In the early postwar era, Henry J. Kaiser and Joseph Frazer produced two new lines of automobiles, with 1949-style fenderless bodies three years ahead of their time!
Because new cars were hard to get in the years immediately following World War II, K-F enjoyed its greatest success in the 1947 to 1948 period. But in 1949, when the government tightened lending and credit restrictions, Joe Frazer nearly had a fit, claiming publicly that the lack of easy credit would wreck the automobile industry.
It didn't, but there was a small recession as the supply of new cars caught up with demand. And, the independent automakers had to struggle harder for their smaller share of the market.

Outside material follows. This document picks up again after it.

1. K2CuFeCl6 (Fm-3m): r²SCAN+U total magnetic moment per atom 0.0 Bohr magnetons per atom
2. Y8IrIn3 (P63mc): r2SCAN total magnetic moment per atom 0.0 Bohr magnetons per atom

In March 1950, Kaiser and Frazer introduced their restyled 1951 models, getting a jump on the competing 1951 cars that appeared the following autumn. The Frazer received a minor face lift, but the Kaiser wow! The Kaiser got a completely new-style body with a high, arched top; large windows; and a better look all around. This new body was continued, with few changes, ‘til 1955, after which a similar body was built by Kaiser in Argentina and named "Carabela."
Frazer was quietly smothered before the end of 1950 (the car, not the man!), because the Frazer had not shared Kaiser's snappy-looking new body.
For 1953 only, a glamorous top-of-the-line model, the Dragon (also called the Golden Dragon), was available for nearly $4,000, putting it into the Cadillac price range. The Dragon featured an Asian flair, with fancy paint jobs, a padded top and Bamboo vinyl imitation trim on the dash, inside door panels and even on some tops!
Because most Kaisers were priced below $2,600, the Dragon was a poor seller, but is a very valuable collector car today.